Belgium-based fruit and vegetable canning company Greenyard is planning to cut 422 jobs as part of its transformation plan to close or divest its Baja frozen plant in Hungary.

The plan is expected to impact workers employed across different countries, especially in the UK and Germany, subject to the applicable information and consultation procedures.

Greenyard’s transformation plan includes immediate, short and long-term actions, both at the group and divisional level, that will enable the company to accelerate the shift of its organisation to a partnership model.

The company noted that the move is in response to continuing market pressure and will address the challenges it has been facing.

"By driving a stringent execution of the Transformation Plan, we can unlock a large untapped potential that will significantly improve our efficiency and profitability."

Greenyard co-CEO Hein Deprez said: “This year’s extremely dry summer, the recall action beginning of the summer, but in particular, the continuing market pressure has called for important decisions.

“After years of growing Greenyard, it is time to consolidate and to use our strength and scale to become an even closer partner to our customers. We want to remain the retail’s strong and efficient partner, even stronger than today. A partner that is ready for the long term, together with its customer. Today, we are already making strong progress on these initiatives.

“This also implies a transformation of the organisation. We believe that these measures are needed for a healthier future for Greenyard, its employees, its customers, its suppliers and its shareholders.”

The company expects that its plan will enable it to accelerate the shift of its organisation to a partnership model, with Greenyard as a vertically integrated partner for the retailers.

Additionally, the company is exploring options to divest its Prepared division.

Greenyard co-CEO said Marc Zwaaneveld said: “We believe Greenyard has a bright future. By driving a stringent execution of the Transformation Plan, we can unlock a large untapped potential that will significantly improve our efficiency and profitability.

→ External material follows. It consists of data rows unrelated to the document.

[DFT (PBE)] Ru2CoNiAl4 (R-3m, #166), under uniaxial strain of +1.2% in the [0001] direction: density of states within about 0.2 eV of the Fermi energy = 0.219 states/eV per atom, energy relative to the unstrained structure = 1.622 meV per atom, σ (uniaxial, tension positive) = 3.423 GPa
| Compound | Space group | Theory | Theoretical smallest direct gap [eV] |
|---|---|---|---|
| Zn2SSe | P3m1 | GW (G0W0 from PBEsol) | 2.231 |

InCl (Cmcm)
functional: r2SCAN
compression modulus: 15 GPa

tetragonal lithium palladium scandium telluride (LiPd2ScTe2) (I-42d, No. 122)
functional: r2SCAN+rVV10
compression modulus: 83 GPa

monoclinic Mn-Pd-Sn compound Mn3Pd6Sn (C2/m, No. 12)
functional: r2SCAN
compression modulus: 149 GPa

calcite-type indium(III) borate
functional: r2SCAN
compression modulus: 174 GPa
lab value: bulk modulus = 158 GPa (synchrotron powder XRD in a diamond anvil cell at room temperature)

Hf2ZrSe6 (P-3m1)
functional: r2SCAN+D4
compression modulus: 29 GPa

trigonal manganese aluminum telluride (Mn3Al2Te6) (P-31c, No. 163)
functional: r2SCAN
compression modulus: 37 GPa

cubic zirconium nickel silicide (Zr3Ni6Si2) (Im-3m, No. 229)
functional: r2SCAN
compression modulus: 176 GPa

tetragonal zinc tin selenide (Zn2SnSe4) (I-4, No. 82)
functional: r2SCAN+rVV10
compression modulus: 43 GPa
DFT results

## LaLu3Cr6O24 [P-1, No. 2], Ag(i)
r²SCAN results
binding energy of a single interstitial Ag atom: -0.54 eV
change in cell volume induced by one extra silver atom: -41.5 Å^3
net cell magnetic moment change ΔM for one added Ag atom: 1 μ_B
DFT results

According to PBEsol+D3(BJ), AlAsO₄ (P2₁, #4) has a me* of 0.56 m₀. According to r2SCAN+D3(BJ), ordered SiSbTe₂.₅Se₀.₅ (P1, #1) has a me* of 0.15 m₀. According to r2SCAN, ZnB₂SiO₆ (R3̄, #148) has a me* of 0.66 m₀. According to r2SCAN+D3(BJ), Zn₆SeTe₅ (R3, #146) has a me* of 0.13 m₀. According to TASK, YInSi2O7 (C2) has a me* of 0.57 m₀. According to PBEsol, Pb₆Se₅Te (C2/m, #12) (remark: doubtful: the gap is so narrow that the bands may be inverted) has a me* of 0.11 m₀. At the PBEsol level, ordered RhAsSe₀.₇₅S₀.₂₅ (R3, #146) shows a me* of 0.42 m₀. At the rVV10 level, ZrHf2S2Se4 (P-3m1) shows a me* of 0.48 m₀. According to r2SCAN, Al₄BP₅ (R3m, #160) has a me* of 0.21 m₀. According to WC, Ag₂MgSiTe₄ (I4̄, #82) has a me* of 0.10 m₀. According to SOGGA, ZnV2O6 (Amm2) has a me* of 1.52 m₀. According to WC, half-Heusler BiNiY (F4̄3m, #216) (remark: doubtful: the gap is so narrow that the bands may be inverted) has a me* of 0.70 m₀. At the r2SCAN level, Ca₂P₂O₇ (C2/m, #12) shows a me* of 0.53 m₀. According to LDA, Ba₄AsSe₂I (P2/m, #10) (remark: doubtful: the gap is so narrow that the bands may be inverted) has a me* of 0.33 m₀. According to PBEsol, AlCoVLi (F4̄3m, #216) (remark: doubtful: the gap is so narrow that the bands may be inverted) has a me* of 0.50 m₀. At the mTASK level, KBr2Cl (R-3m) shows a me* of 1.65 m₀. At the PBEsol level, SnCaSr₂Se₄ (P2/m, #10) (remark: doubtful) shows a me* of 0.41 m₀. At the r2SCAN level, ordered Ba₀.₅Sr₀.₂₅Ca₀.₂₅Te (Cmmm, #65) (remark: doubtful) shows a me* of 0.38 m₀. According to r2SCAN, Y3LuNi4Sb4 (P-43m) has a me* of 0.74 m₀. According to TASK, ordered In₀.₂Ga₀.₂Al₀.₆N (Imm2, #44) has a me* of 0.29 m₀. According to PBEsol, Ta₂Sr₂O₇ (C2/m, #12) has a me* of 2.03 m₀. At the HLE17 level, ZnCs₂SiTe₄ (I4̄2m, #121) shows a me* of 0.58 m₀. According to HSE06, ordered CdGeAs₀.₅P₁.₅ (C2, #5) has a me* of 0.09 m₀. According to PBEsol+D3(BJ), NaLiCs2S2 (C2/m) has a me* of 0.31 m₀.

Calculated properties

| Compound | Symmetry | Method | Relative total energy (Ia-3 phase taken as zero) [meV per atom] |
|---|---|---|---|
| In2O3 | Pbcn | DFT (PBEsol) | 39.03 |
First-principles data

B$_3$PAsSb [P3m1, no. 156] was studied in PET-OMAD-S (machine-learned potential), where its G$_{VRH}$ equals 93.97 GPa, its VRH-averaged elastic modulus E equals 227.4 GPa, its C$_{11}$ equals 263.5 GPa, its C$_{12}$ equals 66.94 GPa, its C$_{13}$ equals 55.58 GPa and its C$_{33}$ equals 292.2 GPa. BaSrMo2O6 [P4/mmm] (-3.6% biaxial strain in the (001) plane) was studied in PBEsol, where its unit-cell parameter a equals 3.845 Å, its cell length c equals 8.137 Å, its density equals 7.080 g/cm^3, its ⟨d$_{NN}$⟩ equals 2.104 Å, its d$_{min}$(Mo–first shell) equals 1.923 Å and its longest Mo bond length in the first coordination shell equals 2.068 Å. Within PBE, BaCdF$_4$ [R$\bar{3}$m, no. 166] is found to have a heat of formation of -2.96 eV atom⁻¹. LiMg$_2$ [P6$_3$/mmc, no. 194] (ε_[0001] = +1%, uniaxial) was studied in r2SCAN, where its calculated energy gap equals 0.00 eV. Within HSE06, Pb$_2$TiFeO$_6$ [P4/mmm, no. 123] is found to have a magnetic moment of 0.40 μB per atom. Within PET-OMAD-S (machine-learned potential), ordered GaP$_{0.25}$As$_{0.25}$Sb$_{0.5}$ [R3m, no. 160] is found to have a heat of formation of -0.19 eV atom⁻¹. bixbyite In2O3 [Ia-3] (-3% biaxial strain in the (001) plane) was studied in LDA, where its calculated energy gap equals 1.00 eV. As measured, unstrained In2O3 (bixbyite, Ia-3) has an optical gap of 3.71 eV. Within PBEsol, orthorhombic lithium copper vanadate ((010) plane strained biaxially by -1.5%) is found to have a volume of 9.9 Å³/atom. As measured, unstrained LiCuVO4 (Imma) has a volume of 10.26 Å³/atom (diffraction).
Simulation summary

| formula | symmetry | theory | result |
|---|---|---|---|
| CoFeYSi2 | No. 119 | r²SCAN | average Bader charge of Y 1.73 e; average Bader charge of Fe -0.50 e; average Bader charge of Co -0.68 e; average Bader charge of Si -0.28 e |
| Mg2IrIn | I-4m2 | r²SCAN | average Bader charge of Mg 1.56 e; average Bader charge of Ir -2.61 e; average Bader charge of In -0.52 e |
| NiSc5 | No. 12 | r²SCAN | average Bader charge of Ni -2.58 e |
| Zn2RhNi | No. 123 | r²SCAN | average Bader charge of Ni -0.13 e; average Bader charge of Rh -0.59 e; average Bader charge of Zn 0.36 e |
| BiAu2Sr2Sb | No. 187 | r²SCAN+rVV10 | average Bader charge of Sr 1.46 e; average Bader charge of Au -0.89 e; average Bader charge of Bi -0.53 e; average Bader charge of Sb -0.61 e |
| Cr5O8 | No. 12 | r²SCAN+U | average Bader charge of Cr 1.89 e; average Bader charge of O -1.18 e |
| Cs2OHBr | No. 11 | r²SCAN+rVV10 | average Bader charge of Cs 0.83 e; average Bader charge of O -1.33 e; average Bader charge of H 0.49 e; average Bader charge of Br -0.83 e |
| Rb2KYF6 | Fm-3m | r²SCAN | average Bader charge of Rb 0.92 e; average Bader charge of K 0.88 e; average Bader charge of Y 2.35 e; average Bader charge of F -0.85 e |
| IrTlCl6 | No. 166 | r²SCAN+rVV10 | average Bader charge of Tl 1.25 e; average Bader charge of Ir 1.10 e; average Bader charge of Cl -0.39 e |
| Cs3Ti2Cl9 | P63/mmc | r²SCAN+U+rVV10 | average Bader charge of Cs 0.88 e; average Bader charge of Ti 1.90 e; average Bader charge of Cl -0.72 e |
| La2PdPtAl2 | Pmc21 | r²SCAN | average Bader charge of La 1.38 e; average Bader charge of Pd -1.99 e; average Bader charge of Pt -2.74 e; average Bader charge of Al 0.98 e |
| Zn3Rh2Ni2 | No. 12 | r²SCAN | average Bader charge of Ni -0.07 e; average Bader charge of Rh -0.49 e; average Bader charge of Zn 0.37 e |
Task: estimate the DFT (r2SCAN) result for LiTlOs2O8 (space group C2/m).
Answer: partial DOS of Tl 6s states at E_F per eV and Tl atom 0.004, partial DOS of Tl 6p states at E_F per eV and Tl atom 0.010, partial DOS of Os 5d states at E_F per eV and Os atom 0.12 and partial DOS of O 2p states at E_F per eV and O atom 0.042

Q: What does DFT (r2SCAN) give for CaMg2Pd4Sn (space group R-3m)?
A: The partial DOS of Ca 3d states at E_F per eV and Ca atom is 0.27, the partial DOS of Pd 4d states at E_F per eV and Pd atom is 0.18, the partial DOS of Sn 5s states at E_F per eV and Sn atom is 0.056 and the partial DOS of Sn 5p states at E_F per eV and Sn atom is 0.54.

Task: estimate the DFT (r2SCAN) result for Y3CSe2 (space group Fddd).
Answer: partial DOS of Y 4d states at E_F per eV and Y atom 0.47, partial DOS of C 2p states at E_F per eV and C atom 0.065 and partial DOS of Se 4p states at E_F per eV and Se atom 0.053

Q: What does DFT (r2SCAN) give for Sc2Cu2Sn (space group P4/mbm)?
A: The partial DOS of Sc 3d states at E_F per eV and Sc atom is 0.61, the partial DOS of Cu 3d states at E_F per eV and Cu atom is 0.066, the partial DOS of Sn 5s states at E_F per eV and Sn atom is 0.016 and the partial DOS of Sn 5p states at E_F per eV and Sn atom is 0.24.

Calculated properties

Task: estimate the PET-OMAD-S (machine-learned potential) result for KLaS2 [R-3m] (+4.5% biaxial strain in the (0001) plane).
Answer: V/N 30 Å3/atom
In experiments on unstrained KLaS2 (R-3m), the volume is 28.79 Å³/atom (300 K, diffraction).

Task: estimate the PBEsol result for Al3P2Sb [I-4m2].
Answer: V/N 23 Å3/atom

Task: estimate the r2SCAN result for hcp Mg.
Answer: V/N 23 Å3/atom
Measurements on it find a volume of 23.79 Å³/atom (diffraction).

Task: estimate the PBEsol result for alpha-MoB2.
Answer: V/N 9 Å3/atom
When it is measured, the volume is 8.27 Å³/atom (diffraction).

Q: What does LDA give for hexagonal diamond Si [P63/mmc]?
A: The V/N is 20 Å3/atom.
In experiments on Si (Fd-3m), the volume is 20.02 Å³/atom (diffraction).

Q: What does PBEsol give for rock-salt BaSe [Fm-3m] (-0.5% biaxial strain in the (001) plane)?
A: The V/N is 35 Å3/atom.
Measurements on unstrained BaSe (Fm-3m) find a volume of 35.94 Å³/atom (diffraction).

Task: estimate the PBEsol result for zinc-blende ZnSe (-1% uniaxial strain along [111]).
Answer: V/N 22 Å3/atom
Experimentally, unstrained ZnSe (F-43m) has a volume of 22.76 Å³/atom (diffraction).

Task: estimate the revPBE result for V2C [P-3m1].
Answer: V/N 11 Å3/atom
When V2C (Pbcn) is measured, the volume is 10.99 Å³/atom (diffraction).

Q: What does PBEsol give for AlB2-type VB2 [P6/mmm]?
A: The V/N is 8 Å3/atom.
In experiments on it, the volume is 7.82 Å³/atom (diffraction).

Q: What does PET-OMat-S (machine-learned potential) give for TaAl [Pm-3m]?
A: The V/N is 17 Å3/atom.

Q: What does PET-OMAD-S (machine-learned potential) give for ordered Ga0.5Al0.5As [P3m1] (+2.4% uniaxial strain along [0001])?
A: The V/N is 23 Å3/atom.

Task: estimate the GFN1-xTB (tight binding) result for ordered In0.5Ga0.5N [R-3m] (-2% biaxial strain in the (0001) plane).
Answer: V/N 12 Å3/atom

Q: What does PBE+D3(BJ) give for BGaP2 [P-4m2]?
A: The V/N is 16 Å3/atom.

Q: What does LDA give for galena (PbS) (+1.2% biaxial strain in the (001) plane)?
A: The V/N is 25 Å3/atom.
When unstrained PbS (Fm-3m) is measured, the volume is 25.86 Å³/atom (120 K, diffraction).

Task: estimate the SevenNet-l3i5 (machine-learned potential) result for YScAlN3 [P3m1] (-1% biaxial strain in the (0001) plane).
Answer: V/N 11 Å3/atom

Q: What does TPSS give for Ti3AlC [Pm-3m]?
A: The V/N is 14 Å3/atom.

Task: estimate the PBEsol result for Na2HF [P4/mmm].
Answer: V/N 13 Å3/atom

Task: estimate the PBE result for ordered HgSe0.5S0.5 [P-4m2].
Answer: V/N 29 Å3/atom

Task: estimate the PET-OMat-S (machine-learned potential) result for PtS [P42/mmc] (at 6 GPa).
Answer: V/N 18 Å3/atom
When PtS (P42/mmc) at ambient pressure is measured, the volume is 18.36 Å³/atom (diffraction).

Q: What does r2SCAN give for TiAl3-type TaGa3?
A: The V/N is 16 Å3/atom.
Experiment gives it a volume of 16.05 Å³/atom (diffraction).

Task: estimate the revTPSS result for ordered AlP0.5Sb0.5 [P-4m2].
Answer: V/N 25 Å3/atom

Q: What does optB88-vdW give for antifluorite Mg2Sn [Fm-3m] (+1.5% biaxial strain in the (001) plane)?
A: The V/N is 27 Å3/atom.
Measurements on unstrained Mg2Sn (Fm-3m) find a volume of 25.73 Å³/atom (diffraction).

Q: What does PBEsol give for ordered CaTe0.75Se0.25 [Pm-3m]?
A: The V/N is 30 Å3/atom.

Q: What does MACE-MPA-0 (machine-learned potential) give for HfRh3 [Pm-3m] (-1.2% biaxial strain in the (001) plane)?
A: The V/N is 15 Å3/atom.
When unstrained HfRh3 (Pm-3m) is measured, the volume is 14.96 Å³/atom (diffraction).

{"formula": "Ti7AgC8 (titanium silver carbide)", "sg": "P4/mmm, no. 123", "case": "far pair", "xc": "BLYP", "density of states within about 0.4 eV of the Fermi level [states/eV per atom]": 0.239}
{"formula": "intermetallic TaNi", "sg": "P4/nmm, no. 129", "case": "(001) facet, 17.3 Å film", "xc": "DFT-HSE06", "work function [eV]": 4.64}
{"formula": "intermetallic LiSrBi", "sg": "Pnma, no. 62", "case": "neutral antisite bismuth on the strontium sublattice (Bi_Sr), 24-atom cell", "xc": "DFT-HSE06", "calculated gap between filled and empty levels [eV]": 0.000}
{"formula": "BaIrGa6", "sg": "P4/mmm", "xc": "HSE03", "density of states within about 0.4 eV of the Fermi level [states/eV per atom]": 0.340}
{"formula": "ordered Mg0.5Hg0.5S", "sg": "R-3m, no. 166", "case": "neutral antisite magnesium on the mercury sublattice (Mg_Hg), 28-atom cell, from the pure elements", "xc": "DFT (LDA)", "remark": "doubtful: it includes the strain energy of another functional's geometry", "defect formation energy [eV]": -1.13}
{"formula": "LaPt3Sb (lanthanum platinum antimonide)", "sg": "I4mm, no. 107", "xc": "DFT-r2SCAN", "calculated band gap [eV]": 0.00}
{"formula": "ZrCrB (zirconium chromium boride)", "sg": "P4/nmm, no. 129", "case": "(001) facet, 13.4 Å film", "xc": "DFT-PBEsol", "density of states within about 0.2 eV of the Fermi level [states/eV per atom]": 0.743}
{"formula": "MnCoO4 (manganese cobalt oxide)", "sg": "C2/m, no. 12", "case": "2D sheet, 3 layers", "xc": "optB86b-vdW", "remark": "doubtful", "density of states within about 0.2 eV of the Fermi level [states/eV per atom]": 0.464, "spin polarisation near the Fermi level [%]": 94.70, "largest spin moment on one atom [μB]": 2.642}
{"formula": "NbWAlC (niobium tungsten aluminum carbide)", "sg": "P-3m1, no. 164", "case": "neutral antisite aluminum on the carbon sublattice (Al_C) (next to 6 W), 32-atom cell, from the pure elements", "xc": "MS1", "remark": "doubtful: it includes the strain energy of another functional's geometry", "defect formation energy [eV]": 4.01}
{"formula": "Mg2CdZn3S6 (magnesium cadmium zinc sulfide)", "sg": "Cm, no. 8", "case": "neutral interstitial cadmium (Cd_i), 24-atom cell", "xc": "AM05", "calculated widest gap near the Fermi level [eV]": 1.024, "calculated gap between filled and empty levels [eV]": 0.875}
{"formula": "MnN4H8Cl2", "sg": "C2/m", "case": "C substituting for N, 1 in 12", "xc": "PBEsol+DMFT", "largest lasting moment of a d shell in the paramagnet [μB]": 4.855, "largest instantaneous moment of a d shell [μB]": 4.869}
{"formula": "CaRhSb2 (calcium rhodium antimonide)", "sg": "P4/nmm, no. 129", "case": "(101) facet, 7.9 Å film", "xc": "DFT-HSE06", "remark": "doubtful", "density of states within about 0.2 eV of the Fermi level [states/eV per atom]": 0.184}
{"formula": "scandium orthoaluminate perovskite", "xc": "DFT-HSE06", "energy of formation [eV/atom]": -3.43}
{"formula": "Hf2CuGe2", "sg": "C2/m", "case": "(001) surface, 8.6 Å film", "xc": "DFT-r2SCAN", "work function [eV]": 3.89}
{"formula": "LiCrSe2 (lithium chromium selenide)", "case": "(11-20) slab, about 7 Å thick ({110} on the underlying cubic axes), with K for the outermost Li", "xc": "EV93", "work function [eV]": 2.72}
{"formula": "intermetallic CrPt4", "sg": "C2/m, no. 12", "case": "gold substituting for platinum (Au_Pt) (site 1 of 2), 1 in 24", "xc": "DFT-PBEsol", "substitution energy [eV]": 0.48}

Computed values

formula & system & method & remark & shift of the intensity-weighted mean energy of the oxygen K-edge absorption from the same atom's defect-free value, averaged across 16 sites [eV] & minimum signed shift among 16 sites of the O K-edge NEXAFS centroid from that of the same atom in the defect-free cell [eV] & shift in the center of gravity of the O K-edge absorption spectrum relative to the same atom in the defect-free structure, highest value among 16 sites [eV] & SD (1σ) of the shift in O K-edge XANES centroid energy over 16 sites [eV] \\
\hline
InGaZnO$_{4}$ (amorphous, low density, 5.24 g/cm³) & O atom (of those within 4 Å) whose 1s level changes most at an O vacancy (charge +2) & LAK with a full core hole on r2SCAN geometries & such values missed their lab check; a learned potential made the glass; most sites include a lasting rearrangement of the glass & -0.17 & -0.54 & 0.14 & 0.20 \\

Calculated properties

amorphous InGaZnO4 of low density (5.53 g/cm³), O atom (bonded to 1 Ga and 2 Zn; to 2 Ga and 2 Zn without the defect; 3.28 Å from the defect) at interstitial H (charge +1; as a hydroxyl; nearest metals Zn at 2.5 Å, Zn at 2.5 Å, In at 2.8 Å, Zn at 3.4 Å and In at 3.5 Å) by r2SCAN (remark: not checked against measurements; a learned potential made the glass; without the cell's charged background, about 0.2 eV higher per unit of positive charge; with the core hole its sign may differ) -> initial-state O 1s binding energy relative to the average for oxygen in the defect-free film -0.07 eV, O 1s binding energy shift in the initial-state approximation, relative to the same atom without the defect 0.08 eV
amorphous indium gallium zinc oxide with an atomic ratio of In:Ga:Zn = 3:1:2, O atom (bonded to 3 Ga; 3.58 Å from the defect) at an O vacancy holding one H (charge -1; as H on metal; the missing O was bonded to 2 In and 2 Zn; nearest metals In at 1.3 Å, In at 1.7 Å, In at 2.8 Å, Zn at 3.8 Å and Ga at 3.8 Å) by r2SCAN (remark: not checked against measurements; a learned potential made the glass; metals trap two of the electrons, and in HSE06 such forms are almost never as stable as charge +1; without the cell's charged background, about 0.2 eV higher per unit of positive charge; with the core hole its sign may differ) -> initial-state O 1s binding energy relative to the average for oxygen in the defect-free film 0.79 eV, O 1s binding energy shift in the initial-state approximation, relative to the same atom without the defect -0.03 eV
amorphous indium gallium zinc oxide with an atomic ratio of In:Ga:Zn = 1:1:2, O atom (bonded to 2 In and 2 Zn; 3.07 Å from the defect) at an O vacancy holding one H (charge +1; as H on metal; the missing O was bonded to 2 In and 2 Zn; nearest metals Zn at 1.9 Å, In at 2.1 Å, In at 2.5 Å, Zn at 3.0 Å and Ga at 3.4 Å) by r2SCAN (remark: not checked against measurements; a learned potential made the glass; without the cell's charged background, about 0.2 eV higher per unit of positive charge; with the core hole its sign may differ) -> initial-state O 1s binding energy relative to the average for oxygen in the defect-free film 0.16 eV, O 1s binding energy shift in the initial-state approximation, relative to the same atom without the defect 0.10 eV
Al2O3/InP(001) stack (In-terminated substrate), model's only O atom bonded to one Al and one In in the amorphous Al2O3 in a stack by PBEsol on HSE06 geometries (remark: atoms' shifts narrowly missed their lab check; one small model of the interface) -> initial-state O 1s core-level shift relative to the mean line inside amorphous Al2O3 -0.01 eV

Computed values

Calculations on a C atom (bonded to 3 H and Al; one of 2 alike) of intact adsorbed AlHMe2 on Ru(0001), with a quarter layer of O in hcp hollows (2×2) (coverage 0.99 per nm²) with RPBE ΔSCF on r2SCAN+rVV10 geometries (remark: not checked against measurements; partly dissociated, with a bond stretched by over 18%; at best metastable, as a reacted form is lower) yield a core-level C 1s binding-energy shift (relative to C bonded to 3 H and Al in gaseous AlHMe2, after adding the adsorbate-free surface's work function) of -1.90 eV.
Calculations on a C atom (in C3H7ClSi; bonded to 2 H and 2 C) of the adsorbed product of the step O-Si(nPr)Cl2* + H → O-Si(nPr)Cl* + HCl (earlier: Si(nPr)Cl3 binds at O-H and loses Cl as HCl) on α-cristobalite SiO2(101) with 4.9 single silanols per nm² (coverage 0.61 per nm²) with HSE06 ΔSCF on r2SCAN+rVV10 geometries (remark: not checked against measurements; the product may have lower forms) yield a core-level C 1s binding-energy shift (relative to C bonded to 2 H and 2 C in gaseous Si(nPr)Cl3) of -0.65 eV.
Calculations on a C atom (bonded to 3 H and N; one of 2 alike) of intact adsorbed SiMe3(NMe2) on HfO2(-111) (monoclinic, hydroxylated, 2.3 terminal OH nm⁻² + 2.3 bridging OH nm⁻²) (areal coverage of 0.76 per square nanometer) with PBEsol ΔSCF on r2SCAN+rVV10 geometries (remark: not checked against measurements) yield a XPS chemical shift of C 1s with respect to C bonded to 3 H and one N in gaseous (dimethylamino)trimethylsilane of -0.73 eV.
Calculations on a C atom (in CO2; bonded to 2 O, and to O of the surface) of reacted CO2 (turned into CHO3 (with OH from the slab, on Al)) on amorphous Al2O3 surface with OH at an areal density of 7.2 nm⁻² (areal coverage of 0.90 per square nanometer) with HSE06 ΔSCF on r2SCAN+rVV10 geometries (remark: not checked against measurements; one small patch, and a learned potential made the glass; the surface is metastable, as it has a lower form; other products may be lower; less sure, as electrons probably drifted into a level that the hole pulls down) yield a ΔE_B(C 1s) relative to C bound to 2 O in CO2(g) of -2.13 eV.
Calculations on a C atom (bonded to 2 H, C and Al; one of 3 alike) of intact adsorbed AlEt3 on Ir(111), with a quarter layer of O in fcc hollows (2×2) (coverage 0.98 per nm²) with PBEsol ΔSCF on r2SCAN+rVV10 geometries (remark: not checked against measurements; at best metastable, as a reacted form is lower) yield a core-level C 1s binding-energy shift (relative to C bonded to 2 H, C and Al in gaseous AlEt3, after adding the adsorbate-free surface's work function) of -1.03 eV.
Calculations on a C atom (bonded to 3 H and Al; one of 2 alike) of intact adsorbed AlHMe2 on Si(100)-(2×1), with one OH and one H on each dimer, and every OH on the same side of the row (coverage 0.85 per nm²) with PBEsol ΔSCF on r2SCAN+rVV10 geometries (remark: not checked against measurements) yield a core-level C 1s binding-energy shift (relative to C bonded to 3 H and Al in gaseous AlHMe2) of -2.36 eV.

“In addition, our analysis for a refocused footprint overall divisions will ensure that we continue to guarantee our customers the service levels they are used to, whilst optimising Greenyard by divesting those assets that are no longer essential and weigh on our cost structure.”

In September last year, Greenyard signed an agreement to sell its horticulture business segment to independent Belgian investment group Straco for a total consideration of €120m ($141m).